The judges swept away Coleman’s argument that the election and its aftermath were fraught with systemic errors that made the results invalid.
“The overwhelming weight of the evidence indicates that the Nov. 4, 2008, election was conducted fairly, impartially and accurately,” the panel said in its unanimous decision.
In rejecting Coleman’s arguments, the panel said the Republican essentially asked it to ignore Minnesota election requirements and adopt a more lenient standard allowing illegal absentee ballots to be counted.”
The court’s decision is here (pdf). Coleman’s lawyers have announced that he will appeal this decision to the State Supreme Court. Rick Hasen thinks that Coleman is not likely to win that appeal; certainly, Franken’s margin is now sufficient to withstand losses on some of Coleman’s most promising points (e.g., the 132 missing ballots from Minneapolis 3-1.) But neither that fact nor the fact that Coleman has been ordered to pay court costs will necessarily determine what happens next:
“While some election law experts say it’s unlikely that Coleman, a Republican, could win in federal court, his party might have much to gain. A federal challenge could leave a Minnesota U.S. Senate seat vacant for another six months or more, depriving Democrats of a vote needed to pass some of President Obama’s agenda in the event of GOP filibusters.

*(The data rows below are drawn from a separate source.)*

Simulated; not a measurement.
{"formula": "Ca2Sb2O6(O2)", "space_group": "P-1", "property": "effective masses", "method": {"name": "r²SCAN without spin–orbit coupling or phonons, as the bare bands' conductivity masses, averaged over each edge's carriers at 300 K", "program": "The DFT code and BoltzTraP2 26.3.1", "known_error": "We have no test on bands as narrow as its holes', whose masses depend strongly on the functional, and whose real carriers often hop as small polarons, while in our tests the electrons' masses of 12 semiconductors were 8% off HSE06's."}, "notes": ["A carrier's mass is the harmonic mean over directions.", "The distance to the next band is the least at one k-point, among the states within 0.1 eV of the edge.", "Values are capped at 50 mₑ. A heavier mass is only rough, and the interpolation's noise can make it far too light.", "The remaining notes are on the crystal's structure and ground state.", "The gap in r²SCAN is typically 20 to 30% too narrow, by our tests."], "values": {"electron_mass_mₑ": 0.9, "electron_masses_by_direction_mₑ": {"at 16° from a": 0.54, "at 15° from b": 0.74, "at 14° from the normal to the ab plane": 8.3}, "electron_density_of_states_mass_mₑ": 1.5, "effective_density_of_conduction_states_at_300_K_per_cm3": 4.5e+19, "conduction_bottom_at": "Γ", "distance_to_the_next_conduction_band_eV": 1.4, "hole_mass_mₑ": 11, "hole_masses_by_direction_mₑ": {"along c": 4.0, "at 6° from the normal to the bc plane": 50, "at 4° from the normal to the ac plane": "over 50"}, "hole_density_of_states_mass_mₑ": 16, "effective_density_of_valence_states_at_300_K_per_cm3": 1.6e+21, "valence_top_at": "Γ", "distance_to_the_next_valence_band_eV": 0.57}, "structure": {"cell": {"a": 5.225, "b": 5.551, "c": 6.236, "alpha": 74.04, "beta": 78.94, "gamma": 84.54}, "sites": [["Ca", "2i", 0.2105, 0.4212, 0.2657], ["Sb", "2i", 0.272, 0.0684, 0.8563], ["O", "2i", 0.0163, 0.1564, 0.1148], ["O", "2i", 0.169, 0.3573, 0.644], ["O", "2i", 0.4564, 0.7675, 0.0469], ["O", "2i", 0.4854, 0.0663, 0.3856]], "relaxed_in": "r²SCAN", "starting_structure": "a calculated one from the Alexandria database"}, "ground_state": {"method": "r²SCAN", "program": "dft", "energy_above_hull_meV_per_atom": 119, "magnetic_order": "none"}, "notes_on_the_results": {"notes": ["Holes, whose edge lies at Γ: 3.95 mₑ along c, 49.6 at 6° from the normal to the bc plane and 390 at 4° from the normal to the ac plane, with a harmonic mean of 10.9. Their density-of-states mass, with all bands and valleys, is 16.1 mₑ. At the edge's own wavevector, the next band lies 0.81 eV lower. Among the states within 0.1 eV of the edge, that vertical distance falls to about 0.57 eV."]}, "run_times": {"this_property": ["r²SCAN single point with band energies, 5 runs (12 atoms, 60 k-points): from 6 s (bands at 162 k-points) to 14 s (bands at 320 k-points) on 16 vCPUs (AMD EPYC), summing to 44 s.", "BoltzTraP2, band interpolation and Boltzmann transport (12 atoms, 2 bands, 684 irreducible k-points): 9 s on 4 vCPUs (AMD EPYC).", "Together these used 12 vCPU-minutes."]}}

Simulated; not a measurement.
{"formula": "Fe3Ni", "space_group": "I4/mmm", "property": "plasma frequency and Fermi velocity", "method": {"name": "r²SCAN", "program": "The DFT code and BoltzTraP2 26.3.1", "known_error": "In our tests on 28 metals, its plasma frequencies missed the measured ones by 13% in the median and were mostly too high, most of all in the magnets Fe and FeSn, at 1.7 and 2.6 times the measured."}, "notes": ["BoltzTraP2 interpolated the bands from 1380 irreducible k-points. The sums over the Fermi surface are at 300 K, without spin–orbit coupling. The plasma frequency is Drude's, unscreened. All electrons are taken to have one mean free path λ, which isn't calculated. Correlations that make electrons heavier are left out.", "These are the figures of the magnetic order that is given, and can change much with that order.", "The remaining notes are on the crystal's structure and ground state.", "r²SCAN puts the magnetic metals Cr, Fe and Co too low in energy beside many of their compounds, so one that has been made can seem unstable, most of all where that element is among its competing phases.", "r²SCAN can give a metal moments that are too large, or that the real one lacks, and can choose the wrong order."], "values": {"plasma_frequency_eV": 6.37, "rms_fermi_velocity_1e5_m_per_s": 5.06, "resistivity_times_mean_free_path_1e-16_ohm_m2": 9.03, "lowest_plasma_frequency_eV": 6.32, "highest_plasma_frequency_eV": 6.47, "resistivity_times_mean_free_path_along_best_axis_1e-16_ohm_m2": 8.86, "resistivity_times_mean_free_path_along_worst_axis_1e-16_ohm_m2": 9.39, "spin_polarisation_of_current_percent": 75}, "structure": {"cell": {"a": 3.468, "c": 15.526}, "sites": [["Fe", "4c", 0, 0.5, 0], ["Fe", "4d", 0, 0.5, 0.25], ["Fe", "4e", 0, 0, 0.1249], ["Ni", "4e", 0, 0, 0.3752]], "relaxed_in": "r²SCAN", "starting_structure": "a calculated one from the Alexandria database"}, "ground_state": {"method": "r²SCAN", "program": "dft", "energy_above_hull_meV_per_atom": 74, "magnetic_order": "ferromagnetic"}, "notes_on_the_results": {"notes": ["The plasma frequency is 6.32 eV in the ab plane and 6.47 along c, with a root mean square of 6.37.", "The resistivity times λ is 8.86 × 10⁻¹⁶ Ω m² in the ab plane and 9.39 along c, with a harmonic mean of 9.03.", "The mean plasma frequency is 5.96 eV for the majority spin and 2.24 eV for the minority spin, which add in squares. In these sums the two spins have 0.13 and 0.58 states per eV and atom, with root-mean-square velocities of 10.9 and 1.97 × 10⁵ m/s. With one relaxation time, the current's spin polarisation is 75%, in favour of the majority spin.", "The remaining notes are on the crystal's structure and ground state.", "Another structure of this formula, one built by analogy with a form of Fe₃Co, in space group P4/mmm, lies 50 meV per atom below the crystal."]}, "run_times": {"this_property": ["r²SCAN single point with band energies, 10 runs (8 atoms, 1,125 k-points, spin-polarised): from 9 s (bands at 212 k-points) to 43 s (bands at 320 k-points) on 16 vCPUs, summing to 4.2 min.", "BoltzTraP2, band interpolation and Boltzmann transport, 4 runs (8 atoms, 18 bands): from 31 s (525 irreducible k-points) to 83 s (1,380 irreducible k-points) on 4 vCPUs, summing to 3.2 min.", "Together these used 81 vCPU-minutes."]}}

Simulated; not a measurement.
{"formula": "RbLi2CeBr6", "space_group": "R-3", "property": "band gap", "method": {"name": "HSE06, without phonons or spin–orbit coupling", "program": "dft", "known_error": "We have no test on such magnets, and in our tests on 44 magnetic insulators of 3d metals HSE06 missed the measured gap by 0.7 eV on average."}, "notes": ["Coordinates of k are in the reciprocal axes of the conventional cell.", "The remaining notes are on the crystal's structure and ground state.", "r²SCAN+U can choose the wrong magnetic order, or give one to a crystal that really has none."], "caution": "Some of these results are doubtful; see the notes after them.", "values": {"band_gap_eV": 4.83, "gap_type": "direct", "valence_top_at": "zone-boundary point k = (0.5, 0, 0.5)", "conduction_bottom_at": "zone-boundary point k = (0.5, 0, 0.5)", "least_direct_gap_eV": 4.83, "sizes_of_the_largest_moments_within_atomic_spheres_μB": {"Ce": 0.99}}, "structure": {"cell": {"a": 7.091, "c": 24.856}, "sites": [["Rb", "3a", 0, 0, 0], ["Li", "6c", 0, 0, 0.1707], ["Ce", "3b", 0, 0, 0.5], ["Br", "18f", 0.0003, 0.3472, 0.4369]], "relaxed_in": "r²SCAN+U (U = 1 eV on Ce)", "starting_structure": "a calculated one from the Alexandria database"}, "ground_state": {"method": "r²SCAN+U", "program": "dft", "energy_above_hull_meV_per_atom": 31, "band_gap_eV": 2.14, "magnetic_order": "ferromagnetic", "kind_of_order_is_decided_in_this_method": false}, "notes_on_the_results": {"notes": ["Both edges belong to the majority spin.", "HSE06's state is the lower of two that were found with the d or f orbitals filled differently, by 124 meV per atom.", "The remaining notes are on the crystal's structure and ground state.", "The magnetic order is undecided, since the lowest states are too close to rank with confidence. The spins lie 7.1 Å or more apart and hardly couple, so they would be paramagnetic at all but the lowest temperatures."]}, "run_times": {"this_property": ["HSE06 single point with band energies, 2 runs (10 atoms, 25 k-points, bands at 3 k-points, spin-polarised): 2.5 to 3.5 min each on 16 vCPUs (AMD EPYC).", "PBEsol+U single point, 2 runs (10 atoms, 2×2×2 k-mesh, spin-polarised): 8 to 9 s each on 4 vCPUs (Intel Xeon).", "PBEsol+U search for the lowest filling of the orbitals (10 atoms, 2×2×2 k-mesh, spin-polarised, light settings): 17 s on 4 vCPUs (AMD EPYC).", "Together these used 97 vCPU-minutes."]}}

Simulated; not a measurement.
{"formula": "K3HgBr5", "space_group": "I4/mcm", "property": "Bader charges", "method": {"name": "r²SCAN+rVV10, with Bader's analysis of the density", "program": "our DFT code", "known_error": "In our tests on over 100 crystals, our DFT code's and VASP's mean charges of an element differed by 0.01 e in the median, and by about 0.3 e at most, in perchlorates, where our DFT code's match a calculation with all the electrons."}, "notes": ["Sites are numbered by element in the order of the structure's list, and are given only where an element's atoms differ by 0.05 e or more.", "A Bader charge is not an oxidation state: in a salt it's usually smaller, and in an alloy it also counts how the atoms share the space.", "Our own script averages the atoms' charges, and gives any maximum of the density on a bond between two like atoms of a non-metal or metalloid to those atoms.", "The values leave out spin–orbit coupling.", "The remaining notes are on the crystal's structure and ground state.", "The gap of a halide in r²SCAN+rVV10 is typically 25 to 35% too narrow, by our tests."], "structure": {"cell": {"a": 8.622, "c": 15.704}, "sites": [["K", "4a", 0, 0, 0.25], ["K", "8h", 0.1502, 0.6502, 0], ["Hg", "4b", 0, 0.5, 0.25], ["Br", "4c", 0, 0, 0], ["Br", "16l", 0.1649, 0.6649, 0.3564]], "relaxed_in": "r²SCAN+rVV10", "starting_structure": "a calculated one from the Alexandria database"}, "values": {"mean_charges_e": {"K": 0.86, "Hg": 0.67, "Br": -0.65}, "charges_of_unlike_sites_e": {"Br1": -0.83, "Br2": -0.6}, "mean_basin_volumes_Å3": {"K": 22.1, "Hg": 24.8, "Br": 40.2}}, "ground_state": {"method": "r²SCAN+rVV10", "program": "our DFT code", "energy_above_hull_meV_per_atom": 41, "magnetic_order": "none"}, "run_times": {"this_property": ["Our DFT code, r²SCAN+rVV10 single point with Bader charges (18 atoms, 75 k-points): 19 s on 4 vCPUs (AMD EPYC)."]}}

The success of such a “scorched-earth” strategy, as one political scientist dubs a federal appeal, depends heavily on the definition of state courts.”
Norm Coleman has a legal right to appeal this case. But that doesn’t mean that exercising that right is the right thing to do. At some point, when the chances of winning get sufficiently remote, a person who cared about his state would think: I am depriving my state of its normal complement of Congressional representatives. In so doing, I am harming my state, and I am doing so in order to prolong a lawsuit that I am very unlikely to win. It’s time to hang it up.
In my judgment, we’ve reached that point. Five months is long enough.